Tuffsteel, set up by Kenya-born Briton Mukesh Patel in 2007 - who followed his family's steel footsteps in Kenya - ranks among the country's largest steel distributors, delivering 300 tpd of steel products sourced from local mills such as Devki. 
Kenyan, and more widely East African, steelmakers also face increasing competition from imports as interest in the region's growth story builds in steel producing-countries such as Turkey, Egypt, South Africa and India. 
Other steel companies in Kenya, typically located near Nairobi or Mombasa, include Standard Rolling Mills, Brollo Kenya, Rolmil and Kenya United Steel, a subsidiary of local conglomerate Alam Group. 
Tanzania - regional supplier 
Aluminium Africa (Alaf) is Tanzania's oldest steel company and has gone through both a nationalisation and a privatisation since its establishment in 1960. 
As part of the region's Safal Group, Alaf's main focus is on the construction and roofing market.
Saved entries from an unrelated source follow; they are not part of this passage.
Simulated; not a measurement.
{"formula": "Li2Nb4O11", "space_group": "C2/m", "property": "Bader charges", "method": {"name": "r²SCAN+rVV10, with Bader's analysis of the density", "program": "our DFT code", "known_error": "In our tests on over 100 crystals, our DFT code's and VASP's mean charges of an element differed by 0.01 e in the median, and by about 0.3 e at most, in perchlorates, where our DFT code's match a calculation with all the electrons."}, "notes": ["Sites are numbered by element in the order of the structure's list, and are given only where an element's atoms differ by 0.05 e or more.", "A Bader charge is not an oxidation state: in a salt it's usually smaller, and in an alloy it also counts how the atoms share the space.", "Our own script averages the atoms' charges, and gives any maximum of the density on a bond between two like atoms of a non-metal or metalloid to those atoms.", "The remaining notes are on the crystal's structure and ground state.", "In a wide-gap oxide of Ti, V, Nb, Ta, Mo or W, the gap in r²SCAN+rVV10 is typically 0 to 15% below the measured edge of absorption, by our tests."], "values": {"mean_charges_e": {"Li": 0.93, "Nb": 2.79, "O": -1.18}, "charges_of_unlike_sites_e": {"O1": -1.18, "O2": -1.29, "O3": -1.04, "O4": -1.21, "O5": -1.25, "O6": -1.12}, "mean_basin_volumes_Å3": {"Li": 4.0, "Nb": 9.8, "O": 15.9}}, "structure": {"cell": {"a": 15.499, "b": 3.735, "c": 9.365, "beta": 124.78}, "sites": [["Li", "4i", 0.0991, 0, 0.7317], ["Nb", "4i", 0.1509, 0, 0.1342], ["Nb", "4i", 0.3667, 0, 0.57], ["O", "2a", 0, 0, 0], ["O", "4i", 0.1688, 0, 0.4166], ["O", "4i", 0.1685, 0, 0.9676], ["O", "4i", 0.3127, 0, 0.3338], ["O", "4i", 0.348, 0, 0.788], ["O", "4i", 0.4966, 0, 0.3301]], "relaxed_in": "r²SCAN+rVV10", "starting_structure": "a calculated one from the Materials Project"}, "ground_state": {"method": "r²SCAN+rVV10", "program": "our DFT code", "energy_above_hull_meV_per_atom": 111, "magnetic_order": "none"}, "notes_on_the_results": {"notes": ["The remaining notes are on the crystal's structure and ground state.", "Another structure of this formula, one from the Materials Project in space group C2/c, lies 56 meV per atom below the crystal."]}, "run_times": {"this_property": ["Our DFT code, r²SCAN+rVV10 single point with Bader charges (17 atoms, 160 k-points): 12 s on 16 vCPUs (AMD EPYC)."]}}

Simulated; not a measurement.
{"formula": "Zr4In2CP", "space_group": "P-3m1", "property": "electric field gradients and quadrupole couplings", "method": {"name": "r²SCAN", "program": "dft", "known_error": "In our tests on 74 crystals, 83 quadrupole couplings of various elements lay typically 10% from the measured ones, and within 25% four times in five, though small ones can be far off."}, "notes": ["The gradients are for atoms at rest. Vzz is the tensor's principal value of largest size. A coupling is the size of eQVzz/h, for the isotope's tabulated quadrupole moment Q (Stone, IAEA, INDC(NDS)-0833, 2021). A site's number counts its element's sites in the structure's order.", "Spin–orbit coupling is left out, which can move the gradients at and beside In. In our tests it moved some heavy elements' by next to nothing, and Bi's in Bi₂Se₃ by over half.", "At Zr1, Zr2, C and P, a coarser mesh of k-points may change the gradient by up to a quarter, or by 0.04 × 10²¹ V/m² where it is small."], "values": {"sites": {"Zr1": {"Vzz_1e21_V_per_m2": 3.98, "asymmetry": 0.0, "isotope": "91Zr", "quadrupole_coupling_size_MHz": 16.9, "highest_NQR_line_MHz": 5.08}, "Zr2": {"Vzz_1e21_V_per_m2": 2.67, "asymmetry": 0.0, "isotope": "91Zr", "quadrupole_coupling_size_MHz": 11.3, "highest_NQR_line_MHz": 3.4}, "In": {"Vzz_1e21_V_per_m2": -25.4, "asymmetry": 0.0, "Vzz_axis": "along c", "isotope": "115In", "quadrupole_coupling_size_MHz": 474, "highest_NQR_line_MHz": 79.0}, "C": {"Vzz_1e21_V_per_m2": 0.06, "asymmetry": 0.0}, "P": {"Vzz_1e21_V_per_m2": 0.98, "asymmetry": 0.0}}}, "structure": {"cell": {"a": 3.465, "c": 15.285}, "sites": [["Zr", "2d", "1/3", "2/3", 0.0797], ["Zr", "2d", "1/3", "2/3", 0.4005], ["In", "2d", "1/3", "2/3", 0.7594], ["C", "1a", 0, 0, 0], ["P", "1b", 0, 0, 0.5]], "relaxed_in": "r²SCAN", "starting_structure": "a calculated one from the Open Quantum Materials Database"}, "ground_state": {"method": "r²SCAN", "program": "dft", "energy_above_hull_meV_per_atom": 42, "magnetic_order": "none"}, "notes_on_the_results": {"notes": ["By Löwdin's projections, In's p orbital along the axis of Vzz holds 1.05 electrons, and the two across it 0.63 each on average. These counts move charge from anions to cations, so they compare only between sites with like neighbours, and to about 0.03 electron. In our tests such counts followed large changes of a gradient, but not always those of about 10%."]}, "run_times": {"this_property": ["r²SCAN single point with electric field gradients, 2 runs (8 atoms): 8 s (1,620 k-points) and 17 s (3,042 k-points) on 16 vCPUs (AMD EPYC).", "r²SCAN single point (8 atoms, 784 k-points): 23 s on 4 vCPUs (AMD EPYC).", "Together these used 8.2 vCPU-minutes."]}}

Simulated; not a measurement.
{"formula": "Cs2SiS3", "space_group": "C2/m", "property": "spin–orbit splittings at the band edges", "method": {"name": "r²SCAN with spin–orbit coupling", "program": "dft", "known_error": "In our tests on 11 semiconductors with no atom heavier than tellurium, r²SCAN's split-off energies were typically 5% under the measured ones (in Carrier and Wei, arXiv:cond-mat/0403409), while its gaps are usually too narrow, and its spin splittings have had only one test against measurement (Sakano et al., arXiv:1205.3005)."}, "notes": ["The bands, and so the gap, were made self-consistent with spin–orbit coupling, with no atom moved.", "The crystal has an inversion, which with time reversal keeps every level twofold, so no band's spins are split.", "Coordinates of k are in the reciprocal axes of the conventional cell.", "The remaining notes are on the crystal's structure and ground state.", "The gap in r²SCAN+rVV10 is typically 20 to 30% too narrow, by our tests."], "values": {"r²SCAN_gap_without_the_coupling_eV": 3.43, "r²SCAN_gap_with_the_coupling_eV": 3.43, "valence_top_at": "Γ", "conduction_bottom_at": "zone-boundary point k = (1, 0, −0.5)", "valence_spin_splitting_meV": 0, "valence_spin_splitting_coefficient_α_eV_Å": 0, "conduction_spin_splitting_meV": 0, "conduction_spin_splitting_coefficient_α_eV_Å": 0}, "structure": {"cell": {"a": 13.57, "b": 7.123, "c": 9.83, "beta": 124.89}, "sites": [["Cs", "4i", 0.0782, 0, 0.3569], ["Cs", "4i", 0.2979, 0, 0.1865], ["Si", "4i", 0.3881, 0, 0.8252], ["S", "4g", 0, 0.2734, 0], ["S", "4i", 0.2186, 0, 0.7796], ["S", "4i", 0.392, 0, 0.6174]], "relaxed_in": "r²SCAN+rVV10", "starting_structure": "a calculated one from the Materials Project"}, "ground_state": {"method": "r²SCAN+rVV10", "program": "dft", "energy_above_hull_meV_per_atom": 0, "magnetic_order": "none"}, "notes_on_the_results": {"notes": ["Without the coupling, neither edge is a threefold level that lies clear of the other bands, so no split-off energy is given."]}, "run_times": {"this_property": ["r²SCAN single point, 2 runs (12 atoms): 10 s (30 k-points) and 18 s (108 k-points) on 4 vCPUs (AMD EPYC).", "r²SCAN single point with band energies, 2 runs (12 atoms, 30 k-points): 7 s (bands at 48 k-points) and 9 s (bands at 73 k-points) on 16 vCPUs (AMD EPYC).", "r²SCAN+SOC single point with band energies (12 atoms, 30 k-points, with a search for the band edges over many further k-points): 11 s on 16 vCPUs (AMD EPYC).", "Together these used 9.1 vCPU-minutes."]}}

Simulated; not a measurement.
{"formula": "CsP2IO8", "space_group": "C2/m", "property": "spin–orbit splittings at the band edges", "method": {"name": "r²SCAN with spin–orbit coupling", "program": "dft", "known_error": "In our tests on 11 semiconductors with no atom heavier than tellurium, r²SCAN's split-off energies were typically 5% under the measured ones (in Carrier and Wei, arXiv:cond-mat/0403409), while its gaps are usually too narrow, and its spin splittings have had only one test against measurement (Sakano et al., arXiv:1205.3005)."}, "notes": ["The bands, and so the gap, were made self-consistent with spin–orbit coupling, with no atom moved.", "The crystal has an inversion, which with time reversal keeps every level twofold, so no band's spins are split.", "Coordinates of k are in the reciprocal axes of the conventional cell.", "The remaining notes are on the crystal's structure and ground state.", "The gap in r²SCAN is typically 20 to 30% too narrow, by our tests.", "With spin–orbit coupling a gap in r²SCAN is usually too narrow, so it needn't be nearer the real one than the gap without."], "values": {"r²SCAN_gap_without_the_coupling_eV": 2.92, "r²SCAN_gap_with_the_coupling_eV": 2.66, "valence_top_at": "near k = (0, 0.38, 0.5)", "conduction_bottom_at": "zone-boundary point k = (0, 0, 0.5)", "valence_spin_splitting_meV": 0, "valence_spin_splitting_coefficient_α_eV_Å": 0, "conduction_spin_splitting_meV": 0, "conduction_spin_splitting_coefficient_α_eV_Å": 0}, "structure": {"cell": {"a": 8.324, "b": 5.35, "c": 8.983, "beta": 96.42}, "sites": [["Cs", "2a", 0, 0, 0], ["P", "4i", 0.3764, 0, 0.6886], ["I", "2c", 0, 0, 0.5], ["O", "4i", 0.2482, 0, 0.5469], ["O", "4i", 0.3151, 0, 0.8367], ["O", "8j", 0.0139, 0.2649, 0.33]], "relaxed_in": "r²SCAN", "starting_structure": "a calculated one from the Alexandria database"}, "ground_state": {"method": "r²SCAN", "program": "dft", "energy_above_hull_meV_per_atom": 29, "magnetic_order": "none"}, "notes_on_the_results": {"notes": ["Without the coupling, the conduction edge at the zone-boundary point k = (1, 0, −0.5) has three levels within 1.08 eV. With it, the second pair of levels there lies 1.09 eV higher than the first, and the third 1.53 eV higher. The closest fit to one threefold level has a split-off energy of 919 meV. That doesn't count as a value, since levels so far apart may be unrelated, and fit by chance.", "Without the coupling, the valence edge isn't a threefold level that lies clear of the other bands, so it gets no split-off energy."]}, "run_times": {"this_property": ["r²SCAN+SOC single point with band energies (12 atoms, 50 k-points, with a search for the band edges over many further k-points): 10 s on 16 vCPUs (AMD EPYC)."]}}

It produces cold rolled steel coil and sheet as well as aluminium and zinc-coated coil, and currently has a 70,000-tpy metal coating line capacity. 
The steelmaker sells 75% of its products to the Tanzanian market via its three service centres around the country. Exports to neighbouring landlocked countries such as Malawi, Zambia and the Democratic Republic of Congo make up the remaining 25% of its sales. 
Kamal Steel is an Indian-owned family-run business set up in 2004 after chairman Gagan Gupta moved to the East African country. 
With capacity of 80,000 tpy, the bulk of its scrap-based production consists of rebar products for the domestic construction industry, with some exports on an on-demand basis. 
Tanzania's state-owned housing and building constructor National Housing Corp is listed among Kamal Steel's customers. 
MM Integrated Steel Mills is another prominent participant in Tanzania's steel sector, with a capacity of 35,000 tpy of corrugated iron sheets, according to USGS. It also produces coated sheet, rebar and black pipe, among other products. 
Established in 1995 as part of Tanzanian Subhash Patel's Motisun Holdings industrial group, MM Integrated has expanded beyond the country's borders to invest in steel mills in Zambia and Uganda as well. 
Other steel companies in Tanzania, mainly located in Dar es Salaam, Arusha near the Kenyan border, and Mwanza by Lake Victoria, include Steel Masters, Sayona Steel, Sita Steel Rollings, Nyakato Steel Mills and China-owned Tanzania Steel Pipes. 
However, AMS Steel Mills and the Dar Steel bar and sheet factories were closed in May this year because of missing certifications. 
Concern over the quality of locally produced steel has prompted Tanzania's Bureau of Standards (TBS) to conduct surprise checks at mills, particularly after the fatal collapse of a 13-floor building in central Dar es Salaam at the end of March.